Wednesday, March 11, 2020

Today's Short Story Recommendation


"Time Reveals the Heart"


As I'm reading more short stories to better my own, I've decided to share my discoveries with the
Clarkesworld Sci Fi and Fantasy
half-dozen regular readers of this blog.

Today's offering hails from Clarkesworld: "Time Reveals the Heart" by Derek Kunsken. (His name contains an umlaut over the u, but I can't figure out how to add one.)

Here's the opening paragraph of this science fiction tale:

"Guo Lěi mounted the stairs to his mother’s apartment at seven in the morning. He hadn’t visited in two weeks; he never knew what he would find. It was early, but he had a launch today, maybe several, and no matter what, he tried to see his mother before every launch, just in case. When silence answered his knocks, he used his key."

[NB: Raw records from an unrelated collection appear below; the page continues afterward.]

1. Na2UGeO6 (space group P21/m): ML-r2SCAN+rVV10 shifted to the HSE06 gap refractive index at 589 nm 1.9
2. VOBr3 (space group Aem2): ML-r2SCAN+rVV10 shifted to the HSE06 gap refractive index at 589 nm 2.7
3. Cu2GaAlSe2Si2 (space group C2): ML-r2SCAN shifted to the HSE06 gap refractive index at 589 nm 3.6
4. K2Pb(SO4)2 (space group R-3m): ML-r2SCAN shifted to the HSE06 gap refractive index at 589 nm 1.7
5. Ni3AsO4 (space group Cmmm): ML-r2SCAN+U shifted to the HSE06 gap refractive index at 589 nm 2.8
6. Tl3SbTeS2 (space group Cm): ML-r2SCAN+rVV10 shifted to the HSE06 gap refractive index at 589 nm 4.5
7. Na2Ni3Mn2Sn2O10 (space group P-1): ML-r2SCAN shifted to the HSE06 gap refractive index at 589 nm 2.0
8. RbAsS2 (space group C2/c): ML-r2SCAN shifted to the HSE06 gap refractive index at 589 nm 2.3
9. Rb2SrReSF7 (space group P21): ML-r2SCAN shifted to the HSE06 gap refractive index at 589 nm 1.6
10. RbZn2Cl5 (space group P21/m): ML-r2SCAN+rVV10 shifted to the HSE06 gap refractive index at 589 nm 1.7
11. CsNaBi2O4 (space group C2): ML-r2SCAN shifted to the HSE06 gap refractive index at 589 nm 2.0
12. GePO3F (space group P21/c): ML-r2SCAN+rVV10 shifted to the HSE06 gap refractive index at 589 nm 1.7
13. K2Li4UO6 (space group R-3m): ML-r2SCAN shifted to the HSE06 gap refractive index at 589 nm 1.8
14. Rb3Sc3PoSe5 (space group Cm): ML-r2SCAN shifted to the HSE06 gap refractive index at 589 nm 2.8
15. K3RbCe3BiO12 (space group I41/amd): ML-r2SCAN shifted to the HSE06 gap refractive index at 589 nm 2.2
16. Cs2Li2Mn2CuPbF12 (space group P-1): ML-r2SCAN shifted to the HSE06 gap refractive index at 589 nm 1.6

# Approximate values from a learned model for materials that may not exist

[ML-r2SCAN] LaTiAl (space group C2/m): second-order elastic constant C13 = 35 GPa
[ML-r2SCAN] ZrCo2MoBi (space group I4mm): second-order elastic constant C13 = 72 GPa
[ML-r2SCAN] NiCuAl2 (space group Cmme): second-order elastic constant C13 = 110 GPa
[ML-r2SCAN] Th3Au3Ga8 (space group Immm): second-order elastic constant C13 = 75 GPa
[ML-r2SCAN] Zr2CoZn (space group Amm2): second-order elastic constant C13 = 85 GPa
[ML-r2SCAN] SiRh6Al (space group P4/mmm): second-order elastic constant C13 = 208 GPa
[ML-r2SCAN] FeAu3Li4 (space group Immm): second-order elastic constant C13 = 47 GPa
[ML-r2SCAN] SrMg4Si3 (space group P4/mmm): second-order elastic constant C13 = 27 GPa
[ML-r2SCAN] MgAgTeRu2Se6 (space group P2_1): second-order elastic constant C13 = 52 GPa
[ML-r2SCAN] La11Ga4Cu4 (space group R3m): second-order elastic constant C13 = 31 GPa
[ML-r2SCAN] LaRh2Cu2B (space group Cmm2): second-order elastic constant C13 = 105 GPa
[ML-r2SCAN] ScGeF7 (space group P2_1/c): second-order elastic constant C13 = 49 GPa
[ML-r2SCAN] BaY2Cu (space group P4/mmm): second-order elastic constant C13 = 19 GPa
[ML-r2SCAN] BaAu3Zn4 (space group Immm): second-order elastic constant C13 = 58 GPa
[ML-r2SCAN] VMn4Si (space group Fmm2): second-order elastic constant C13 = 46 GPa
[ML-r2SCAN] La4SrCa3 (space group Pmn2_1): second-order elastic constant C13 = 9 GPa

Estimates, from a fitted model

# ML-estimated static dielectric constant ε(0); ML-estimated formation enthalpy [eV/at.]; ML-estimated Debye temperature θ_D [K]
B1 Nb1 O6 Zr1: 23 -3.13 598
Ba1 Br1 Cl1 O3: 7.8 -1.38 190
SmV0.92As0.08O4: 12 -3.13 408
Ba2TbNb0.3Ta0.7Ce0.018O6.04: 37 -3.45 407
Mn1 Nd2 O6 Zn1: 22 -2.89 414
Cr1 La3 O8 Pb1: 23 -2.95 308
As1 Ca1 Co2 O8 V1: 10 -2.06 420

MgSiAs (space group C2) by ML-DFT-r2SCAN -> largest effective transverse piezoelectric coefficient of a clamped film 0.168 C/m²
Ca₅Pb₅Se₄S₄O₂ (space group Cc) by ML-DFT-r2SCAN -> largest effective transverse piezoelectric coefficient of a clamped film 0.64 C/m²
In₂Cu₄AgBO₈ (space group I4̄) by ML-DFT-r2SCAN -> largest effective transverse piezoelectric coefficient of a clamped film 0.81 C/m²
BeSiGe3As2O12 (space group Aem2) by ML-DFT-r2SCAN -> largest effective transverse piezoelectric coefficient of a clamped film 0.36 C/m²
Sr₂EuAlO₅ (space group Ima2) by ML-DFT-r2SCAN -> largest effective transverse piezoelectric coefficient of a clamped film 0.72 C/m²
MgCd₃Ge₄As₆Se₂ (space group I4̄2d) by ML-DFT-r2SCAN -> largest effective transverse piezoelectric coefficient of a clamped film 0.110 C/m²
LaGdV2Si2As2O15 (space group I-4m2) by ML-DFT-r2SCAN -> largest effective transverse piezoelectric coefficient of a clamped film 0.48 C/m²
BaZnSe₂ (space group P2₁) by ML-r²SCAN+rVV10 and r²SCAN -> largest effective transverse piezoelectric coefficient of a clamped film 0.55 C/m²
Surrogate-model predictions for real and hypothetical materials

ML-r2SCAN gives monoclinic ordered Ta0.5Nb0.5As2 (space group Cm, monoclinic) a bulk elastic modulus of 141 GPa.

{"formula": "TiPt2Ru", "sg": "P4/mmm", "xc": "ML-DFT (r2SCAN)", "ε1 at 633 nm": 12.1}
{"formula": "Pd3IrGe4", "sg": "Pm", "xc": "ML-DFT (r2SCAN)", "ε1 at 633 nm": 7.2}
{"formula": "HfRuGe", "sg": "P-62m", "xc": "ML-DFT (r2SCAN)", "ε1 at 633 nm": 12.6}
{"formula": "BaPd12C6", "sg": "R-3m", "xc": "ML-DFT (r2SCAN)", "ε1 at 633 nm": 0.1}
{"formula": "Ca4In3Ge5P3Rh3", "sg": "P2/m", "xc": "ML-DFT (r2SCAN)", "ε1 at 633 nm": 6.6}
{"formula": "Cu2Au6Sr", "sg": "C2/m", "xc": "ML-DFT (r2SCAN)", "ε1 at 633 nm": -9.9}
{"formula": "Mg6Ni2Sn", "sg": "Immm", "xc": "ML-DFT (r2SCAN)", "ε1 at 633 nm": -9.6}
{"formula": "Zn2TeAl9", "sg": "P4/mmm", "xc": "ML-DFT (r2SCAN)", "ε1 at 633 nm": -36.6}
{"formula": "BaTaC", "sg": "P4/nmm", "xc": "ML-r2SCAN+rVV10", "ε1 at 633 nm": 0.9}
{"formula": "Eu2Ta2O5Se2", "sg": "P1", "xc": "ML-DFT (r2SCAN)", "ε1 at 633 nm": 5.8}
{"formula": "CaLaCo2Si4", "sg": "Amm2", "xc": "ML-DFT (r2SCAN)", "ε1 at 633 nm": 1.6}
{"formula": "Cr6MgTe2", "sg": "P-62m", "xc": "ML-DFT (r2SCAN)", "ε1 at 633 nm": 6.7}
{"formula": "Ba3Rh3Ga8", "sg": "Immm", "xc": "ML-DFT (r2SCAN)", "ε1 at 633 nm": -0.9}
{"formula": "La3As2Te", "sg": "Immm", "xc": "ML-r2SCAN+rVV10", "ε1 at 633 nm": 9.7}
{"formula": "Mn2FeMo3Pd", "sg": "Cmm2", "xc": "ML-DFT (r2SCAN)", "ε1 at 633 nm": -1.2}
{"formula": "MoCo2Ta", "sg": "I-4m2", "xc": "ML-DFT (r2SCAN)", "ε1 at 633 nm": 7.3}
{"formula": "Sc2Au6B", "sg": "R-3m", "xc": "ML-DFT (r2SCAN)", "ε1 at 633 nm": -4.6}
{"formula": "ScV4Al", "sg": "Pm-3m", "xc": "ML-DFT (r2SCAN)", "ε1 at 633 nm": 4.2}
{"formula": "MgSiIn", "sg": "P-62m", "xc": "ML-DFT (r2SCAN)", "ε1 at 633 nm": -6.6}
{"formula": "Nb4Zn2B", "sg": "Fd-3m", "xc": "ML-DFT (r2SCAN)", "ε1 at 633 nm": 3.1}
{"formula": "HfNiGa", "sg": "Pnma", "xc": "ML-DFT (r2SCAN)", "ε1 at 633 nm": 0.8}
{"formula": "Sc10Cu14Ge3Pd12Au8", "sg": "Cmmm", "xc": "ML-DFT (r2SCAN)", "ε1 at 633 nm": -0.9}
{"formula": "Pd8ZnSe2", "sg": "C2/m", "xc": "ML-DFT (r2SCAN)", "ε1 at 633 nm": -4.6}
{"formula": "LaYRh2", "sg": "Pm-3m", "xc": "ML-DFT (r2SCAN)", "ε1 at 633 nm": -1.1}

That's pretty nifty writing. You've got your foreshadowing, the knowledge that the protagonist's work is dangerous, and that his mother's health is an issue all bundled in the action of knocking on the door. It'd take me a page and half to get all that out. 

A story exploring time travel, addiction, the dangers of altered perception, and the worth of reality, this is a quick read, not too heavy on dialogue with nice descriptive touches such as "His voice sounded like falling drops of water, shapeless, wobbling in free fall, transparent."

Weighing in at 5804 words, "Time Reveals the Heart" is available online and as a podcast at the Clarkesword site.